I've also noticed that if/when Eliminate does complete, it doesn't actually eliminate all the selected features. I've had to run Eliminate multiple times to actually complete what I'm interested in eliminating (e.g. eliminate all polys < 5000m2).
Eliminate is one of the most computationally intensive process you can undertake.
Its raster equivalent is much faster. Since you suggest you are doing this regularly, how is the data getting into this state in the first place? Are you using topology at all?
Hello....there are multiple reasons why some of our datasets have small polys. For example, updating provincial scale forest inventories of various temporal vintages with historic harvest/natural disturbances, admin boundaries, etc.....or creating polygons from multiple rasters after they've been combined. I do use topology; however, don't believe setting tolerances there would work when trying to eliminate areas under 0.5 ha. I have used Lookup as the raster equivalent of Dissolve but am not familiar with the raster equivalent of Eliminate. What would that be?
As for performance, I can appreciate the computational intensity but think waiting days (8 days and counting) for a process to complete on high end hardware is unreasonable.

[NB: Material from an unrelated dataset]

Computed values

We ran GGA-PBEsol on YScSi₂O₇ (C2, #5) (+2% strain applied along the [100] axis) and found that its a-axis length is 6.823 angstrom, its b-axis lattice constant is 8.619 angstrom, its lattice constant c is 4.658 angstrom, its crystallographic density Dx is 3.737 g/cm³, its avg. NN distance rNN is 1.733 angstrom and its smallest first-neighbour distance of scandium is 2.105 angstrom. When MnAu₂ (I4/mmm, #139) (under biaxial strain of -3% in the (001) plane) is calculated with GGA-PBEsol, the a-axis length is 3.244 angstrom, the crystallographic density Dx is 15.59 g/cm³, the avg. NN distance rNN is 2.706 angstrom, the smallest first-neighbour distance of manganese is 2.706 angstrom and the strain along the (001) plane normal is 4.470 %. Experiment gives unstrained MnAu2 (body-centred tetragonal, I4/mmm) a = 3.363 Å (powder, Debye-Scherrer X-ray diffraction) and a density of 15.33 g/cm³ (powder, Debye-Scherrer X-ray diffraction). We ran GGA-PBE on HgTiNSb (P3m1, #156) and found that its a-axis length is 4.356 angstrom, its lattice constant c is 5.954 angstrom, its crystallographic density Dx is 6.522 g/cm³ and its avg. NN distance rNN is 2.192 angstrom. When ilmenite-type LiNbO3 (R-3) (at 12 GPa) is calculated with GGA-PBEsol, the a-axis length is 5.069 angstrom, the lattice constant c is 13.32 angstrom, the crystallographic density Dx is 4.970 g/cm³, the avg. NN distance rNN is 1.899 angstrom, the smallest first-neighbour distance of oxygen is 1.873 angstrom and the maximum first-shell bond length around oxygen is 2.121 angstrom. Experiment gives LiNbO3 (R-3) at ambient pressure a = 5.212, c = 14.356 Å (powder, Powder X-ray Rietveld refinement). Experiment gives LiNbO3 (R3c) at ambient pressure a density of 4.64 g/cm³ (298 K). When Sr3MgPtO6 (R-3c) is calculated with GGA-PBE, the a-axis length is 9.729 angstrom, the lattice constant c is 11.23 angstrom, the crystallographic density Dx is 6.257 g/cm³ and the avg. NN distance rNN is 2.182 angstrom. Experiment gives Sr3MgPtO6 (R-3c) a = 9.648, c = 11.117 Å (K4CdCl6 type, powder, X-ray Rietveld refinement). When PbGeO2 (P4/nmm) is calculated with rev-vdW-DF2, the a-axis length is 3.804 angstrom, the lattice constant c is 9.744 angstrom, the crystallographic density Dx is 7.346 g/cm³ and the avg. NN distance rNN is 2.178 angstrom. We ran r²SCAN on Hf₂Nb₃N₅ (R3̄m, #166) (at p = 5 GPa) and found that its a-axis length is 3.137 angstrom, its lattice constant c is 38.42 angstrom, its crystallographic density Dx is 10.74 g/cm³, its avg. NN distance rNN is 2.208 angstrom, its smallest first-neighbour distance of niobium is 2.204 angstrom and its maximum first-shell bond length around niobium is 2.246 angstrom. When ordered Sn₀.₂₅Ge₀.₇₅ (P4̄m2, #115) (+1% strain applied along the [110] axis) is calculated with GGA-PBEsol, the a-axis length is 4.178 angstrom, the lattice constant c is 5.895 angstrom, the crystallographic density Dx is 5.432 g/cm³, the avg. NN distance rNN is 2.528 angstrom, the smallest first-neighbour distance of tin is 2.618 angstrom and the maximum first-shell bond length around tin is 2.618 angstrom. We ran GGA-PBE on InPb₂BiO₆ (Fm3̄m, #225) and found that its a-axis length is 8.461 angstrom, its crystallographic density Dx is 9.146 g/cm³ and its avg. NN distance rNN is 2.280 angstrom. When ordered Ba₀.₅Sr₀.₅TiO₃ (P4/mmm, #123) is calculated with GGA-PBE, the a-axis length is 3.988 angstrom, the lattice constant c is 7.972 angstrom, the crystallographic density Dx is 5.456 g/cm³, the avg. NN distance rNN is 2.146 angstrom, the smallest first-neighbour distance of strontium is 2.771 angstrom and the maximum first-shell bond length around strontium is 2.820 angstrom. We ran PBE+D3(BJ) on Cd₂Ti₂P₃Cl₃ (C2/m, #12) (at p = 3 GPa) and found that its a-axis length is 16.62 angstrom, its b-axis lattice constant is 3.522 angstrom, its lattice constant c is 6.552 angstrom, its crystallographic density Dx is 4.538 g/cm³, its avg. NN distance rNN is 2.466 angstrom and its smallest first-neighbour distance of phosphorus is 2.362 angstrom. We ran GGA-PBE on chalcopyrite CuGaSe₂ (I4̄2d, #122) (under biaxial strain of +3% in the (001) plane) and found that its a-axis length is 5.858 angstrom, its lattice constant c is 10.89 angstrom, its crystallographic density Dx is 5.174 g/cm³, its avg. NN distance rNN is 2.472 angstrom, its smallest first-neighbour distance of gallium is 2.493 angstrom and its maximum first-shell bond length around gallium is 2.493 angstrom. When unstrained CuGaSe2 (chalcopyrite, I-42d) is measured, a = 5.618, c = 11.01 Å (298 K) and the density is 5.56 g/cm³.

It would be nice if Eliminate could utilize cartographic partitions or something similar to improve performance.
I'm reluctant to start clipping datasets and running Eliminate on these smaller subsets; however, may end up doing so. I'm also going to explore the equivalent command in QGIS.
It may not be appropriate if you have to convert back to vector...
but for integer raster data, it entails using RegionGroup to create individual zones from the inputs, then query for all the areas less than your threshold size, using SetNull to make those areas nodata, then Nibble to fill in the nodata areas with the values that bound the nodata zones (essentially filling in the gaps).
Following up on this posting, I'm grateful that Esri Support Services reached out to me regarding the challenges I was having. As a result of that process, the following enhancements and bug were logged:
ENH-000137016 - Create a Pairwise Eliminate Equivalent Tool, or Expose Eliminate to the Parallel Processing Factor
ENH-000137019 – Create a Pairwise Symmetrical Difference Tool
BUG-000137018 - [Data-Specific] The Eliminate Geoprocessing Tool Doesn't Eliminate All Qualifying Features on an Initial Pass; Requires Multiple Passes to Fully Eliminate All Features
Shout-out to Bradley at Esri for reaching out to me about this and following through on this with the Product Team.
So, is the Eliminate tool basically useless on large datasets? I'm trying to eliminate 13,000 polygons of less than half an acre out of a 334,000 polygon dataset. The tool ran for hours and had the same performance as noted above - continually cycling to 100% and then starting over....I let it run over the weekend, and find that Pro crashed sometime over the weekend.
Nice to know Esri has documented bugs, but why is this tool available if it seems not to work?